#### TASK STATEMENT:
Select the lines below containing the word "ΔSCF".

#### EXERCISE INPUT:
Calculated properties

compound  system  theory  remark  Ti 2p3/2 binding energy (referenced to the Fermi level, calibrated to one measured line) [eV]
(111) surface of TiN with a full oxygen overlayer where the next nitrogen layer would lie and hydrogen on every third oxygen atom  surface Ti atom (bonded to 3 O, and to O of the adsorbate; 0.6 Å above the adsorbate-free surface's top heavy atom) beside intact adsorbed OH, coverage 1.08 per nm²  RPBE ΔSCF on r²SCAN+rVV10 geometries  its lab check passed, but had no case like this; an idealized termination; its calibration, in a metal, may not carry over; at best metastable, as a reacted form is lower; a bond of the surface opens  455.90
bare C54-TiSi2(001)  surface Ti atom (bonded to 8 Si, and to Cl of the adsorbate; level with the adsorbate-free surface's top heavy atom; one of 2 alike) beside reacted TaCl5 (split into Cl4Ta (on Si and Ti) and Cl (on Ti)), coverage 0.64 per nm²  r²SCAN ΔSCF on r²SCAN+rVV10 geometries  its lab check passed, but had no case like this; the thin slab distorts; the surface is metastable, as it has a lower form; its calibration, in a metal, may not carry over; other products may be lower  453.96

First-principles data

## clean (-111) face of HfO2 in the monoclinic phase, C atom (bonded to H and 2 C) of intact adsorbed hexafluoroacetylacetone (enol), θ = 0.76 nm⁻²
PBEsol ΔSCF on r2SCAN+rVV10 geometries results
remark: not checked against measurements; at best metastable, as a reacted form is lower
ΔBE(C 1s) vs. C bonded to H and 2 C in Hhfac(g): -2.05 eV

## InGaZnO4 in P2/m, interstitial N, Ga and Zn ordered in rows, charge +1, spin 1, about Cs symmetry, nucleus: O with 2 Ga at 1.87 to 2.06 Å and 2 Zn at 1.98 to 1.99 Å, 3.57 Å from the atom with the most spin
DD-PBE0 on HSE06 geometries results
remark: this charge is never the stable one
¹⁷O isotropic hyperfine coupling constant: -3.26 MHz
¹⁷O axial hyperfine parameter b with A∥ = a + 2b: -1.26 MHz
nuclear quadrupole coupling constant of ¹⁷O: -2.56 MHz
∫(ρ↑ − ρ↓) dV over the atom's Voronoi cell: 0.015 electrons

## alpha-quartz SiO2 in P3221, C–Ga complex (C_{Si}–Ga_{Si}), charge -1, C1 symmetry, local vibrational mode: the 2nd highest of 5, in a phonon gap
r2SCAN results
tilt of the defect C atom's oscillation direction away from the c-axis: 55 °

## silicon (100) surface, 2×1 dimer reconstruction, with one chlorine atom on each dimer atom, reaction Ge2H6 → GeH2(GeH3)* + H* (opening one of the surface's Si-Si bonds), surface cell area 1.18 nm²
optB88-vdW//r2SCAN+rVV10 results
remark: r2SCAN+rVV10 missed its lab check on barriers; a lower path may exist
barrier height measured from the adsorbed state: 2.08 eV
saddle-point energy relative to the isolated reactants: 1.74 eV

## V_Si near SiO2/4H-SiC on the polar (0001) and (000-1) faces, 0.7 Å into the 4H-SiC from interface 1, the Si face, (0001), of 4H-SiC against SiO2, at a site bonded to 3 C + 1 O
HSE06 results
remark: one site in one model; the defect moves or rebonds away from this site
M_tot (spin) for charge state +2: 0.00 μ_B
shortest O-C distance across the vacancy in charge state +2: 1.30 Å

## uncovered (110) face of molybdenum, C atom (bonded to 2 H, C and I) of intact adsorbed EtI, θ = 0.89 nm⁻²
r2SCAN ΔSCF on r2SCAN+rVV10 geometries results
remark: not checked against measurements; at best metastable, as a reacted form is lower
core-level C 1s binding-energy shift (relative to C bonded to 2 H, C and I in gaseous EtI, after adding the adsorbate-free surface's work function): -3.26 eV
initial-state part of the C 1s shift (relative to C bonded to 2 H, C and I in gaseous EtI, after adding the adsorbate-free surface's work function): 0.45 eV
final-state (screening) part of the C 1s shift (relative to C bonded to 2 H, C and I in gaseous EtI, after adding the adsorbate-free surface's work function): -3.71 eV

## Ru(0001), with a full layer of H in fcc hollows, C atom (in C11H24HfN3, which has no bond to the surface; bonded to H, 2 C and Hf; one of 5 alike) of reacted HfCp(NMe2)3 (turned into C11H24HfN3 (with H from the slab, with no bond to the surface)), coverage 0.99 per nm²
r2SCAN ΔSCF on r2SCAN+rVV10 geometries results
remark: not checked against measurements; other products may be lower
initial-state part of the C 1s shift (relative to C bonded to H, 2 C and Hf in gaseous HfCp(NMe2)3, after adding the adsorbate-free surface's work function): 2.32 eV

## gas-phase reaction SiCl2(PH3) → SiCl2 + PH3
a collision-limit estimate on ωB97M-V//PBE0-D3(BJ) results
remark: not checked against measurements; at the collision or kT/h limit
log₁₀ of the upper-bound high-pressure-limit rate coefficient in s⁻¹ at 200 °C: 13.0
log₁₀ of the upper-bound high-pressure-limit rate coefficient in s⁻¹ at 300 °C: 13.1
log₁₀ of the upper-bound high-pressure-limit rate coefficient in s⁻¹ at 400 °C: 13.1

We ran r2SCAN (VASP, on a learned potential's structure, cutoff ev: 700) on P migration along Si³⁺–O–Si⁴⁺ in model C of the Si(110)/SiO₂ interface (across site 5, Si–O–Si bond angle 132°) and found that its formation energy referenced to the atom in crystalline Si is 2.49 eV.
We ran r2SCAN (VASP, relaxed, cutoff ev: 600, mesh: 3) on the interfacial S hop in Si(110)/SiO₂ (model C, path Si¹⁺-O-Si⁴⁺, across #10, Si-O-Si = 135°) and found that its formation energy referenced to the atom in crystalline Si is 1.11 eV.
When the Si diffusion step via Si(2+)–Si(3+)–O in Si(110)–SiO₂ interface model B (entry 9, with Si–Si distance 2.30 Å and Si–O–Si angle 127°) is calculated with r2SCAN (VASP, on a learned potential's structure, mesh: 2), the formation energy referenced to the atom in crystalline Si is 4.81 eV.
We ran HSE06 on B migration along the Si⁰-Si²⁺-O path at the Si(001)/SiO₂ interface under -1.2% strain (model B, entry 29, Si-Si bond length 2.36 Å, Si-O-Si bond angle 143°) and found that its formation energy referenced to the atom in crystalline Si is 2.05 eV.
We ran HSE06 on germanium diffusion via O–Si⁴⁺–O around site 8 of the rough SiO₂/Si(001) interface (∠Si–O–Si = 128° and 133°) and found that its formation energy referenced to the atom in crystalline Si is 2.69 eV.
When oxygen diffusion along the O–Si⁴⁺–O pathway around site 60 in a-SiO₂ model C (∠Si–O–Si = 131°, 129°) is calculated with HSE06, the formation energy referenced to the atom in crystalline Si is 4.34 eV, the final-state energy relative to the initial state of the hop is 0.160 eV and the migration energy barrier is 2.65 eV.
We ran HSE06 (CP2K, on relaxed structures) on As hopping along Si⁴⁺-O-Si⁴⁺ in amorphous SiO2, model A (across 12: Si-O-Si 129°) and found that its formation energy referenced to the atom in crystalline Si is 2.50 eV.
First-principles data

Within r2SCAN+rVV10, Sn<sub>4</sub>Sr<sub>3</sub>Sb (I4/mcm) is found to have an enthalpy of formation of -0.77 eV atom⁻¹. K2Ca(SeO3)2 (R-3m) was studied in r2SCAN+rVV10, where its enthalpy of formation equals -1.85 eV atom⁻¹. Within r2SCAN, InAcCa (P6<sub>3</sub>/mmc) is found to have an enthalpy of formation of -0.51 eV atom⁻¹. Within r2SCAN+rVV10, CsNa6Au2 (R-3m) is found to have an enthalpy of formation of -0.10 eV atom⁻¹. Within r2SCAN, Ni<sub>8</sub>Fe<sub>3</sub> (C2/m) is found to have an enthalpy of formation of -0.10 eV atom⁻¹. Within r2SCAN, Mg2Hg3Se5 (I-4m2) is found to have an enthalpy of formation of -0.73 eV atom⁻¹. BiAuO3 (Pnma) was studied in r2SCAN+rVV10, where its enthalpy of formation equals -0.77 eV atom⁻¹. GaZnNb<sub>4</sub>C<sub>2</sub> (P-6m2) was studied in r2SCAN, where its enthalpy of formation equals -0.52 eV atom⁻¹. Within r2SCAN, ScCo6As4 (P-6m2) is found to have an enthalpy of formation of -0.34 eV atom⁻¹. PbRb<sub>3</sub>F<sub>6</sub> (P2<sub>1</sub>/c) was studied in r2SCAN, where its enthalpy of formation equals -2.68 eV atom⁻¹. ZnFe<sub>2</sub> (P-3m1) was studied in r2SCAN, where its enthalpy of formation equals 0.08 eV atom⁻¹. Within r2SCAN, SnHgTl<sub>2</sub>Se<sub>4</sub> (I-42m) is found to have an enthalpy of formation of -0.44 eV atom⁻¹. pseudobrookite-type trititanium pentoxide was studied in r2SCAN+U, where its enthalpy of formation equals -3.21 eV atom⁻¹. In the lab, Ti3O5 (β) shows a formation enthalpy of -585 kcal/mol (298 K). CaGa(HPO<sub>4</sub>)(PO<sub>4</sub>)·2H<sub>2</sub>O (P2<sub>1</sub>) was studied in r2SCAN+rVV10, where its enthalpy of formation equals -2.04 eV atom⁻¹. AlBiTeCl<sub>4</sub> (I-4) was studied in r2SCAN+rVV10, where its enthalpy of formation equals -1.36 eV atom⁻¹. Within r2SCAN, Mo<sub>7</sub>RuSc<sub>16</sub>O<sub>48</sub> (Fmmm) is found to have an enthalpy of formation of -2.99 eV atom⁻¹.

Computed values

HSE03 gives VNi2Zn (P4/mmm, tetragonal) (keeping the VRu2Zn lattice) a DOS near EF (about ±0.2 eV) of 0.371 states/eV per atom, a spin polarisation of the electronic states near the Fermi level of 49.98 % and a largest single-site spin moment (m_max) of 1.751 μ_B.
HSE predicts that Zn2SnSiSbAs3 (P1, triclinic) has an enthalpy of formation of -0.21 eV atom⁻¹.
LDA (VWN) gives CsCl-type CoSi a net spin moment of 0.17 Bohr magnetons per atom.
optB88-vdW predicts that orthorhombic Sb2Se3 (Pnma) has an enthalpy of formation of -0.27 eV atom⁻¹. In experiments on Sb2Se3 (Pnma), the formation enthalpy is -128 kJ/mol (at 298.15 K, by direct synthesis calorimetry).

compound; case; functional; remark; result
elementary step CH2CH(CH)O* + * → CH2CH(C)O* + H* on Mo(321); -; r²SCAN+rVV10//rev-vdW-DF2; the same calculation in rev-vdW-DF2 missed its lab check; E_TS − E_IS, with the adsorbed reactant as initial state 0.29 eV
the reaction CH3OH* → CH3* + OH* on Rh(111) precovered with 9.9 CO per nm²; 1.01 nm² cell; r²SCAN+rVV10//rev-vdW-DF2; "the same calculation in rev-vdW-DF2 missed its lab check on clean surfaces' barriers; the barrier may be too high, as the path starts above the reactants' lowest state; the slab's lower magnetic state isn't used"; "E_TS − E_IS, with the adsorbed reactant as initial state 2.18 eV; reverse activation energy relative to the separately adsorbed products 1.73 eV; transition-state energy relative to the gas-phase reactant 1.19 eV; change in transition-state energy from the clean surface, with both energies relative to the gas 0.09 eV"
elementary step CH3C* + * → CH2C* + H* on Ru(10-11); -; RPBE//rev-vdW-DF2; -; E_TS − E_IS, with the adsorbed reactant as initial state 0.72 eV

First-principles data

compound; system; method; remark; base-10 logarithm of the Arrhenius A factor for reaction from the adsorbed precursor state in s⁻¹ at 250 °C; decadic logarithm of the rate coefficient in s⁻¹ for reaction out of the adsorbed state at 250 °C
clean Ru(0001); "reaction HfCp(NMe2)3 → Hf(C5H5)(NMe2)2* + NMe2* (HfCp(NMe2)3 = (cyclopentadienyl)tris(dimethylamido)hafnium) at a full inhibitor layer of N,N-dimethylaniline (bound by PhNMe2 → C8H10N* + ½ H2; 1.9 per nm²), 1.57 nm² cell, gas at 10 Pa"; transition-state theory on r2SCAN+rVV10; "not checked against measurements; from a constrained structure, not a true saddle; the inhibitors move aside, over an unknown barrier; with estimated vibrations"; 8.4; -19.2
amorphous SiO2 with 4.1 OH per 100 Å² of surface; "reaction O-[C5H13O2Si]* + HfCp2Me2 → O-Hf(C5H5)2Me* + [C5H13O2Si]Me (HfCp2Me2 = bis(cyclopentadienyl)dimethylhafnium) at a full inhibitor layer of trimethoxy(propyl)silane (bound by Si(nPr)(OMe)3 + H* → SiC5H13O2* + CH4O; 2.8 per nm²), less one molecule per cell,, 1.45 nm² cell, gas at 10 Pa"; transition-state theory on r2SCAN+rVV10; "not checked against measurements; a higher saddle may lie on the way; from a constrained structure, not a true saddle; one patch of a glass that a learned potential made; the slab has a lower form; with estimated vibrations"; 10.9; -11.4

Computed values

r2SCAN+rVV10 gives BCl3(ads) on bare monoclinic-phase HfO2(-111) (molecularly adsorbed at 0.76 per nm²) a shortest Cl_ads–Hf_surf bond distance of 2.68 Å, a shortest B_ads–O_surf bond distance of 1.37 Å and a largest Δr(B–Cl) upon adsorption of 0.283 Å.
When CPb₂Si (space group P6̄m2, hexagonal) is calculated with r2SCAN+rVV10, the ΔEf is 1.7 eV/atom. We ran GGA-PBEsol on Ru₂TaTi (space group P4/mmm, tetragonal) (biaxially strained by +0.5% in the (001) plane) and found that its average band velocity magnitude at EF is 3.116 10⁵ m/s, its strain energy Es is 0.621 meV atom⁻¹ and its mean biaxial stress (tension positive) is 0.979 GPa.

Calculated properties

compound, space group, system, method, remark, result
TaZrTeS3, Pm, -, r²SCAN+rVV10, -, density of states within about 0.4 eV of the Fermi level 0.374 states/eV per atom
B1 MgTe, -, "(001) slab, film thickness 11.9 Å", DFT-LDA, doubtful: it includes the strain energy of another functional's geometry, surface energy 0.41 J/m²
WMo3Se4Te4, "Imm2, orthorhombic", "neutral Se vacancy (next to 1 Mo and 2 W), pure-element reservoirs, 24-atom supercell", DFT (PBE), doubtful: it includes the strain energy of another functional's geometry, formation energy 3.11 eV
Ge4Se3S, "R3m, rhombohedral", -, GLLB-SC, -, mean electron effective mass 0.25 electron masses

#### RESPONSE TO THE TASK:
(111) surface of TiN with a full oxygen overlayer where the next nitrogen layer would lie and hydrogen on every third oxygen atom  surface Ti atom (bonded to 3 O, and to O of the adsorbate; 0.6 Å above the adsorbate-free surface's top heavy atom) beside intact adsorbed OH, coverage 1.08 per nm²  RPBE ΔSCF on r²SCAN+rVV10 geometries  its lab check passed, but had no case like this; an idealized termination; its calibration, in a metal, may not carry over; at best metastable, as a reacted form is lower; a bond of the surface opens  455.90
bare C54-TiSi2(001)  surface Ti atom (bonded to 8 Si, and to Cl of the adsorbate; level with the adsorbate-free surface's top heavy atom; one of 2 alike) beside reacted TaCl5 (split into Cl4Ta (on Si and Ti) and Cl (on Ti)), coverage 0.64 per nm²  r²SCAN ΔSCF on r²SCAN+rVV10 geometries  its lab check passed, but had no case like this; the thin slab distorts; the surface is metastable, as it has a lower form; its calibration, in a metal, may not carry over; other products may be lower  453.96
PBEsol ΔSCF on r2SCAN+rVV10 geometries results
r2SCAN ΔSCF on r2SCAN+rVV10 geometries results
r2SCAN ΔSCF on r2SCAN+rVV10 geometries results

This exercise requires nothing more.